The hashes and file sizes are identical here on HuggingFace.
Also downloaded the Q8 files and confirmed that they are Q6 in llama.cpp.
Hey there. thanks for reaching out - can confirm the Q8_0 was erroneously listed as the Q6_K. My apologies, on closer inspection I made a mistake running the gguf -split script that I didn't catch until your comment (but truthfully the file sizes being the same should have clued me in before uploading).
Just quantized the Q8_0 again with the importance matrix and it's loading correctly now:
Removing the incorrect quants and uploading the proper Q8_0 to the repo right now in case you want to give it another chance - apologies for any inconvenience and appreciate you letting me know.
No apologies needed. Your work is much appreciated.

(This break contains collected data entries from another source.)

Estimates for ideal, clean interfaces

We ran ML-predicted r2SCAN+rVV10 on Fm-3m Th (100) covered by Pm-3n Mo3Ge (100) and found that its work of separation W_sep is 3.5 J/m2. We ran ML-predicted r2SCAN+rVV10 on Fm-3m K2SnCl6 (110) covered by Pna21 BeSiN2 (010) and found that its work of separation W_sep is 0.5 J/m2. When Fm-3m BaS (100) covered by Pnma BaCl2 (001) is calculated with ML-predicted r2SCAN+rVV10, the work of separation W_sep is 0.5 J/m2. We ran ML-predicted r2SCAN+rVV10 on Pm-3m Sc3InN (111) covered by Fd-3m YRh2 (111) and found that its work of separation W_sep is 3.2 J/m2. When Os (0001) deposited on TiC (001) is calculated with ML-predicted r2SCAN+rVV10 (remark: this method has passed no lab check, and failed one on pairs that react), the work of separation W_sep is 3.7 J/m2. We ran ML-predicted r2SCAN+rVV10 on R-3c Ba3W2O9 (01-12) covered by C2/m BiSe2 (100) and found that its work of separation W_sep is 0.4 J/m2. When Fm-3m LiBr (100) covered by P-6m2 WC (11-20) is calculated with ML-predicted r2SCAN+rVV10 (remark: this method failed a lab check: work of separation), the work of separation W_sep is 0.7 J/m2. When Pnnm FeSe2 (101) covered by Fd-3m LaMg2 (110) is calculated with ML-predicted r2SCAN+rVV10 (remark: this method failed a lab check: work of separation), the work of separation W_sep is 2.1 J/m2. When Cmce LaOS (110) covered by Pm-3n Mo3Si (111) is calculated with ML-predicted r2SCAN+rVV10 (remark: this method failed a lab check: work of separation), the work of separation W_sep is 2.1 J/m2. When I4/mcm CoSn2(110) on I4/mmm Pt2Si(101) is calculated with ML-predicted r2SCAN+rVV10, the work of separation W_sep is 2.1 J/m2. When I-42d CuBS2 (110) covered by P-62m Pd2Si (10-10) is calculated with ML-predicted r2SCAN+rVV10 (remark: this method failed a lab check: work of separation), the work of separation W_sep is 1.1 J/m2. When Pnnm CaCl2 (100) covered by Im-3m W (110) is calculated with ML-predicted r2SCAN+rVV10 (remark: this method failed a lab check: work of separation), the work of separation W_sep is 0.7 J/m2. We ran ML-predicted r2SCAN+rVV10 on P-3m1 SnS2(0001) on I-42d CuGaS2(110) and found that its work of separation W_sep is 0.2 J/m2. When P-6m2 MoC (11-20) covered by Pm-3m BaNbO3 (111) is calculated with ML-predicted r2SCAN+rVV10, the work of separation W_sep is 3.8 J/m2. When Pnma Sr3GeO (100) covered by Pm-3m BaMoO3 (110) is calculated with ML-predicted r2SCAN+rVV10 (remark: this method failed a lab check: work of separation), the work of separation W_sep is 1 J/m2. When Pnnm RuSb2 (110) covered by P42/mnm IrO2 (100) is calculated with ML-predicted r2SCAN+rVV10 (remark: this method failed a lab check: work of separation), the work of separation W_sep is 2.6 J/m2. When R-3m NaYS2 (10-14) covered by Ibam SiSe2 (110) is calculated with ML-predicted r2SCAN+rVV10, the work of separation W_sep is 0.2 J/m2. We ran ML-predicted r2SCAN+rVV10 on I4/mmm HfH2 (101) covered by F-43m NiMnSb (100) and found that its work of separation W_sep is 2.6 J/m2. When P63/mmc Pt2Si3 (0001) covered by P6/mmm YCo5 (10-10) is calculated with ML-predicted r2SCAN+rVV10, the work of separation W_sep is 4.1 J/m2. We ran ML-predicted r2SCAN+rVV10 on Pm-3m ThRh3(100) on R-3m Ba2NF(10-14) (remark: this method failed a lab check: work of separation) and found that its work of separation W_sep is 2.3 J/m2. When Pm-3m TbZn (100) covered by I4/mcm Ta5Si3 (110) is calculated with ML-predicted r2SCAN+rVV10, the work of separation W_sep is 3.6 J/m2. When I-42d CdSnAs2 (100) covered by Fd-3m ZnRh2O4 (100) is calculated with ML-predicted r2SCAN+rVV10, the work of separation W_sep is 1.9 J/m2. When Au(111) on Sn-ended Ti2SnC(0001) (211 MAX structure) is calculated with ML-predicted r2SCAN+rVV10 (remark: this method has passed no lab check, and failed one on pairs that react), the work of separation W_sep is 1.7 J/m2. When I41/a CaWO4 (001) covered by P4/nmm SnO (001) is calculated with ML-predicted r2SCAN+rVV10, the work of separation W_sep is 0.5 J/m2.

Surrogate-model predictions

Within ML-HSE06, the 1NN complex of the Si monovacancy with a single Sb atom replacing Si in 4H-SiC [P63mc] (remark: shallow levels aren't counted) is found to have a ε(-2/-3) above the valence band maximum of 2.76 eV.
Within surrogate HSE06, the P_Si substitutional defect next to the Sn_Si substitutional defect in hafnon (HfSiO4) is found to have a charge-conserving binding energy for P_Si(-3) + Sn_Si(-2) → P_Si–Sn_Si(-5) of -0.93 eV.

About these data: all values are estimated by a machine-learned model of the named method and are neither calculated nor measured. Some random noise has been added.

ML-estimated r2SCAN | the Ni interstitial at the junction of a-Ga0.9Al0.1O1.5 and Si(001) (remark: an idealized interface; a learned potential made the glass) | dopant segregation energy (best interface site relative to the semiconductor interior, negative if the interface is preferred) | -0.14 eV
We report the ML-estimated r2SCAN energy of segregation (dopant at the optimal interface site minus dopant in the semiconductor) for the La2Ni3/Si(110) interface with an extra B atom between lattice sites (remark: an idealized interface) as -3.5 eV.
For Ti(0001)/TiB(210) (FeB structure) with Mg at an areal density of 6.8 nm^-2 between film and substrate (remark: this method has passed no lab check, and failed one on pairs that react), the relaxed film-substrate work of separation at the ML-estimated r2SCAN+rVV10 level of theory is about 2.92 J/m2.
Based on ML-estimated HSE06, the cluster binding energy (isolated neutral vacancy and dopants minus the neutral cluster) for a complex of one vacancy and two Te and one In on adjoining lattice sites in diamond-cubic Ge (Fd-3m) is estimated at 5.82 eV.
If ML-estimated HSE06 is used for a nearest-neighbor Na_La–W_i pair in hexagonal La2O3 (P-3m1), the resulting binding energy (positive if they attract) (between neutral defects) is 5.6 eV.
The binding energy Eb (neutral pair from neutral constituents, > 0 is attractive) that ML-estimated HSE06 assigns to a vanadium interstitial paired with Pd substituting for Ce in ceria (cerium(IV) oxide) (Fm3̄m, #225) is 3.83 eV.
The ML-estimated r2SCAN value of the bulk-to-interface segregation energy for an interface between Ti2Cu3 and Si(001) containing an interstitial C atom (remark: an idealized interface) is -3.86 eV.
Note on a S_i-Hf_i pair in rutile stannic oxide: E_b (neutral defects, energy released on pairing) with ML-estimated HSE06 is 2.0 eV.
In the case of the Sc interstitial at the Si(111) face beneath a layer of CuGa2 (remark: an idealized interface), the dopant segregation energy from ML-estimated r2SCAN is -2.18 eV.
In the case of interstitial Co next to interstitial Mo in diamond cubic Si (Fd-3m), the binding energy of the complex for neutral pair from neutral constituents (positive = bound) from ML-estimated HSE06 is 1.3 eV.
Q: What is the ML-estimated r2SCAN+rVV10 interfacial work of separation for the Ir(001)/LiTaO3(10-10) (lithium niobate structure) interface with 5.0 B atoms per square nanometre (remark: this method failed a lab check: a work of adhesion's change between two substrates)? A: 1.4 J/m2.
Note that the ML-estimated r2SCAN relaxed work of separation (cost per unit area of detaching the film, with the impurity on the more favourable face) for the W(110)-on-B-terminated Mo2B(001) (CuAl2 structure) interface carrying S at 0.22 monolayer coverage (remark: not checked against measurements) is 1.8 J/m2.
In the ML-estimated HSE06 description of the C_{O}–H_{i} center in quartz-type germanium dioxide, the binding energy Eb for neutral pair from neutral constituents (positive if bound) is 3.73 eV.
The binding energy Eb for neutral defects (energy cost of separating the pair) obtained with ML-estimated HSE06 for the O interstitial complexed with the vanadium interstitial in 2H-WSe2 is 2.48 eV.

Machine-learning estimates, not calculations

Q: What does ML-predicted r2SCAN+rVV10 give for Pm-3n Mo3Si(100) on P6/mmm YSi2(11-20)?
A: The W_sep is 3.38 J m-2.

Q: What does ML-predicted r2SCAN+rVV10 give for Pm-3m LiTl(110) on Pm-3n W(110)?
A: The W_sep is 2.59 J m-2.

Q: What does ML-predicted r2SCAN+rVV10 give for cubic Mg₂Ge(110) deposited on antiperovskite Na₃OCl(110)?
A: The W_sep is 0.96 J m-2.

Task: estimate the ML-predicted r2SCAN+rVV10 result for P2/c MgWO4(010) on I-42d CuGaSe2(101).
Answer: W_sep 0.39 J m-2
These calculated values have been blurred a little, so none is exact

At the approximate HSE06 level, a nearest-neighbor pair of substitutional Mg on the Al sublattice and Hf replacing an Al atom in θ-Al2O3 shows a fixed-charge binding energy (q = 0) of 0.23 eV.
At the approximate HSE06 level, the O_C-Ti_Si complex in 4H-SiC (P63mc) shows a fixed-charge binding energy (q = +2) of 0.52 eV.
At the approximate HSE06 level, P replacing an In atom next to P substituting for In in zinc-blende InP shows a binding energy (positive if they attract) (P_In(0) + P_In(0) → P_In–P_In(0)) of 0.8 eV.
At the approximate HSE06 level, the nearest-neighbour configuration of an interstitial H atom and a single Si vacancy in α-quartz SiO2 shows a stabilization energy of the pair in v_Si(-1) + H_i(+1) → v_Si–H_i(0) of 3.67 eV.
According to approximate HSE06, S on C's site next to Si on C's site in C (Fd-3m) has a binding energy of the neutral pair of 0.02 eV.
According to approximate HSE06, the Ga_Zr-N_O complex in monoclinic ZrO2 (P21/c) has a binding energy, neutral complex from neutral partners of 2.26 eV.
At the approximate HSE06 level, W on Hf's site next to a vacancy of Hf in Hf0.5Zr0.5O2 in hafnia's polar orthorhombic form, with Hf and Zr in alternate (001) planes (remark: W_Hf–v_Hf can rearrange into a lower defect; v_Hf can rearrange into a lower defect; a level of W_Hf–v_Hf may be missing) shows a fixed-charge binding energy for W_Hf(+1) + v_Hf(-4) → W_Hf–v_Hf(-3) of 0.84 eV.
According to approximate HSE06, the 1NN complex of Nb on the Hf sublattice with one N atom in an interstitial position in monoclinic HfO2 (remark: Nb_Hf–N_i(-2) can rearrange into a lower defect; Nb_Hf–N_i can rearrange into a lower defect; N_i(-3) can rearrange into a lower defect; the host may rearrange around N_i(-3); N_i can rearrange into a lower defect) has a reaction energy gain for Nb_Hf(+1) + N_i(-3) → Nb_Hf–N_i(-2) of 1.31 eV.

I noticed that the model card references using this imatrix: https://huggingface.co/jukofyork/WizardLM-2-8x22B-imatrix
and that imatrix was recently updated (2 days ago) (https://github.com/ggerganov/llama.cpp/pull/7099) which was after your initial upload of these files (6-7 days ago).
Is the fresh Q8_0 quant using the older imatrix or the more recent one?
Great question - I just realized I hadn't uploaded the .imatrix file I created for these yet. Thank you for keeping me honest as I definitely need to be better about updating my repos with these. The weighted quants here were created with an .imatrix file that was calculated using Llama-3-70B-Instruct-Storywriter Q8_0 and groups_merged.txt over 88 chunks. If you want to take a look here's the link to the file.
For reference they were created with llama.cpp build b2774 from about a week ago, including the newly re-uploaded Q8_0's for consistency's sake. The model card's intention was merely to give credit to where I found the process but I can see how not having the file in the repo would make things confusing.
Hopefully this clears things up, let me know if there's anything else I can answer, I appreciate your support and feedback.